I spent a lot of time and trouble trying to figure out the Pinot Noirs from Sandhi and Doamine de la Côte, because they were so heterogeneous. Not without reason did Bruce Schoenfeld write in his The Wrath of Grapes article published in New York Times at the end of May this year that these wines tasted as if they came from several wineries. The only thing that they had in common (also with Rajat’s Chardonnays) was low alcohol and high acidity. Here the balance of the wines is less challenging though, but the only category of California wines that they fit into is the new IPOB (In Pursuit of Balance) one, a style and an association of winemakers that Rajat was a co-creator of. Once again, the crucial question is just how good do these wines taste, and my answer can’t be a simple thumbs up or thumbs down because of their diversity.

The most exciting of them for me was the relatively full-bodied (13% alcohol is the high end of the scale for Rajat’s wines that often have less than 12%) 2013 Memorious Pinot Noir, a wine that had some richness and tannic power as well as aromatic delicacy. At about $60 retail this is a modestly priced wine from Rajat’s range compared with the 2013 La Côte Pinot Noir at just under $100 a bottle. Much as I liked the elegance of that wine it did not blow my socks off, even in terms of subtlety (and it is subtle). Returning to the example of Au Bon Climat, winemaker Jim Clendenen’s top Pinot Noir, the ravishing Isabelle, averages $49 per bottle retail according to wine-searcher.com. That makes it a steal compared to Rajat’s wines.

Of course, everybody has to decide what they want and what they’re prepared to pay for it. All the Sandhi and Domaine de la Côte wines extremely well made and most of them are very distinctive, but you have to be willing to pay a serious price for any of them. In spite of that, during our conversation Rajat said that, “maybe Domaine de la Côte will never be commercially viable.” This combination of high prices and a weak bottom line struck me as pretty crazy, and it can only be explained by the extremely low yields. He quoted a yield of 0.77 tons per acre for the 2015 La Côte Pinot Noir, or just under 12 hectoliters per hectare. I translate the yield into the European measure, because as the label for this wine shows, the reference point for Rajat is entirely European. Looking at the Burgundian style label I again feel confused. It looks like a pastiche, but according to Rajat it is a homage. For me it’s a positive thing to have role models and to use them both as an inspiration and as a measuring stick for your own progress. However, this looks very literal, almost like a slavish copy.

Having a label designed for a California wine that looks totally Burgundian is one thing,  making wines in California that taste something like Burgundy is another. The obstacles to that begin with the facts that Burgundy is at about 47° North and has a mildly continental climate, whereas the Rajat’s vineyards are at about 34° 30′ North and, being only 8-9 miles from the Pacific Coast, have a distinctly maritime climate. That divergence in growing conditions is massive, but only the most obvious of the many obstacle to achieving such a goal, because there are a ton of other differences between Burgundy and California. The question I can’t get out of my head is whether Rajat’s isn’t trying too hard to imitate Burgundy under conditions where this is simply impossible. Has he made himself a slave to the role model wines that he loves? Is he pushing the envelope of elegance way too far and too hard? I ask those questions as someone who also has a tendency to try too hard and push the envelope way too far.

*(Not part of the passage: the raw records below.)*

Calculated properties

We ran DFT (PBE) on Li5SbO in F-43m and found that its hole mass (harmonic mean over directions) is 0.257 m_e.

We ran DFT (PBE) on Sc4AlGaN6 (scandium aluminum gallium nitride) in C2/m and found that its hole mass (harmonic mean over directions) is 0.540 m_e, its shear modulus (Hill average) is 125.8 GPa, its Young's modulus (Hill average) is 313.4 GPa, its Poisson's ratio (Hill average) is 0.246 and its longitudinal speed of sound in a polycrystal is 8.943 km/s.

When ScIn4GaN6 (scandium indium gallium nitride) in C2/m (-2.4% biaxial strain in (001), no Poisson relaxation) is calculated with DFT (PBEsol) (remark: doubtful), the hole mass (harmonic mean over directions) is 0.489 m_e.

We ran DFT (PBEsol) on Cu2InAlO4 (copper indium aluminum oxide) in C2/m (remark: doubtful) and found that its hole mass (harmonic mean over directions) is 2.736 m_e.

When Al3Ga2P3As2 in Cm (-4.5% biaxial strain in (100), no Poisson relaxation) is calculated with DFT-LDA, the hole mass (harmonic mean over directions) is 0.268 m_e, the energy relative to the unstrained cell is 58.98 meV/atom and the mean in-plane stress, positive in tension is -11.02 GPa.

We ran DFT (PBEsol) on Y2Sc2InN5 (yttrium scandium indium nitride) in R3m (uniaxially strained by -0.75% along [0001]) and found that its hole mass (harmonic mean over directions) is 0.561 m_e, its energy relative to the unstrained cell is 0.845 meV/atom and its uniaxial stress, positive in tension is -2.387 GPa.

We ran DFT-LDA on GeBi3SbTe7 in P3m1 (-2.25% biaxial strain in (0001), no Poisson relaxation) and found that its hole mass (harmonic mean over directions) is 0.051 m_e.

When PbHfSi4N8 in Pm is calculated with DFT (PBEsol) (remark: doubtful), the hole mass (harmonic mean over directions) is 1.444 m_e.

When WMoS4 (tungsten molybdenum sulfide) in R3m is calculated with GFN1-xTB (tight binding) (remark: doubtful: it relaxed to a cell whose proportions differ from the given one's by over 8%), the hole mass (harmonic mean over directions) is 0.662 m_e.

We ran DFT (PBE) on GaInN2 (gallium indium nitride) in R-3m (remark: doubtful) and found that its hole mass (harmonic mean over directions) is 0.609 m_e.

We ran r2SCAN meta-GGA on AgTlS (silver thallium sulfide) in Pnma and found that its hole mass (harmonic mean over directions) is 0.762 m_e, its shear modulus (Hill average) is 10.82 GPa, its Young's modulus (Hill average) is 29.33 GPa, its Poisson's ratio (Hill average) is 0.355 and its longitudinal speed of sound in a polycrystal is 2.480 km/s.

We ran DFT (PBE) on cubic lanthanum aluminum oxide in Pm-3m (biaxially strained by -2% in the (111) plane) (remark: doubtful) and found that its hole mass (harmonic mean over directions) is 0.853 m_e.

When β-trisilicon tetranitride (uniaxially strained by -0.8% along [0001]) is calculated with GFN1-xTB (tight binding), the hole mass (harmonic mean over directions) is 1.721 m_e, the energy relative to the unstrained cell is 0.746 meV/atom and the uniaxial stress, positive in tension is -2.647 GPa.

When MgCdZn2S4 (magnesium cadmium zinc sulfide) in P3m1 is calculated with PBEsol+D3(BJ), the hole mass (harmonic mean over directions) is 0.502 m_e.

When zircon-type calcium chromate(VI) (biaxially strained by -1.5% in the (001) plane) is calculated with mBJ (remark: doubtful), the hole mass (harmonic mean over directions) is 5.438 m_e.

When GeSc4Te7 in P-3m1 is calculated with rev-vdW-DF2, the hole mass (harmonic mean over directions) is 0.355 m_e, the shear modulus (Hill average) is 19.75 GPa, the Young's modulus (Hill average) is 49.30 GPa, the elastic constant C11 is 79.05 GPa and the elastic constant C12 is 19.79 GPa.

We ran revTPSS on KPd2O3 (potassium palladium oxide) in R-3m (remark: doubtful) and found that its hole mass (harmonic mean over directions) is 1.026 m_e.

When GaBP2 in P-6m2 is calculated with r2SCAN meta-GGA (remark: doubtful: the gap is so narrow that the bands may be inverted), the hole mass (harmonic mean over directions) is 0.660 m_e.

When Sr2H2ClBr in P4mm is calculated with rev-vdW-DF2, the hole mass (harmonic mean over directions) is 0.839 m_e.

We ran DFT (PBEsol) on CO2 in Ima2 and found that its hole mass (harmonic mean over directions) is 2.857 m_e.

We ran GLLB-SC on LiBaGaP2 (lithium barium gallium phosphide) in I-4m2 (uniaxial [001] strain of +2%, laterally clamped) and found that its hole mass (harmonic mean over directions) is 0.385 m_e.

When SnZnSSe in P3m1 is calculated with r2SCAN meta-GGA, the hole mass (harmonic mean over directions) is 0.576 m_e.

We ran GLLB-SC on Cs2HgS2 (cesium mercury sulfide) in Pbam (biaxially strained by +2.4% in the (010) plane) (remark: doubtful) and found that its hole mass (harmonic mean over directions) is 4.280 m_e.

We ran optB88-vdW on BiScCaTe2Se2 in P2/m (in the CaYScTe2Se2 lattice) and found that its hole mass (harmonic mean over directions) is 0.451 m_e.

We ran DFT (PBE) on Sc2InAlN4 in Pmmm (+0.75% biaxial strain in the (001) plane) and found that its hole mass (harmonic mean over directions) is 0.330 m_e, its energy relative to the unstrained cell is 1.604 meV/atom and its mean in-plane stress, positive in tension is 3.231 GPa.

When cotunnite (PbCl2) in Pnma is calculated with DFT (PBEsol), the hole mass (harmonic mean over directions) is 3.311 m_e.

When B3N2P in Cm (uniaxially strained by -2.4% along [010]) is calculated with DFT-LDA (remark: doubtful), the hole mass (harmonic mean over directions) is 0.370 m_e.

We ran PBE+D3 on In2GaAlO6 (indium gallium aluminum oxide) in R3 (at a pressure of 4 GPa) and found that its hole mass (harmonic mean over directions) is 1.961 m_e.

We ran SCAN on CHfSiO6 in P1 (biaxially strained by +3% in the (100) plane) and found that its hole mass (harmonic mean over directions) is 2.401 m_e.

We ran DFT-LDA on InGa7P8 in P3m1 (+1% biaxial strain in the (0001) plane) and found that its hole mass (harmonic mean over directions) is 0.331 m_e, its energy relative to the unstrained cell is 2.308 meV/atom and its mean in-plane stress, positive in tension is 1.915 GPa.

We ran DFT (PBE) on BaAl2HfO6 (barium aluminum hafnium oxide) in P4/mmm (at a pressure of 6 GPa) (remark: doubtful) and found that its hole mass (harmonic mean over directions) is 2.005 m_e.

When WSe3 in P21/c is calculated with DFT-LDA, the hole mass (harmonic mean over directions) is 0.601 m_e.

I haven’t quite finished that bottle of Sandhi Pinot Noir, although I have been enjoying it, but this is one complex story, and I just saw a completely different angle I could have used to writing it. Maybe tomorrow, if I can find the time and the ideas develop in an interesting way I will write that story too. Rajat is a very complex guy and the ramifications of what he’s doing are much greater than his critics (Robert Parker being the most prominent) give him credit for. And for the first time in many years I described someone as “charming” and “serious”.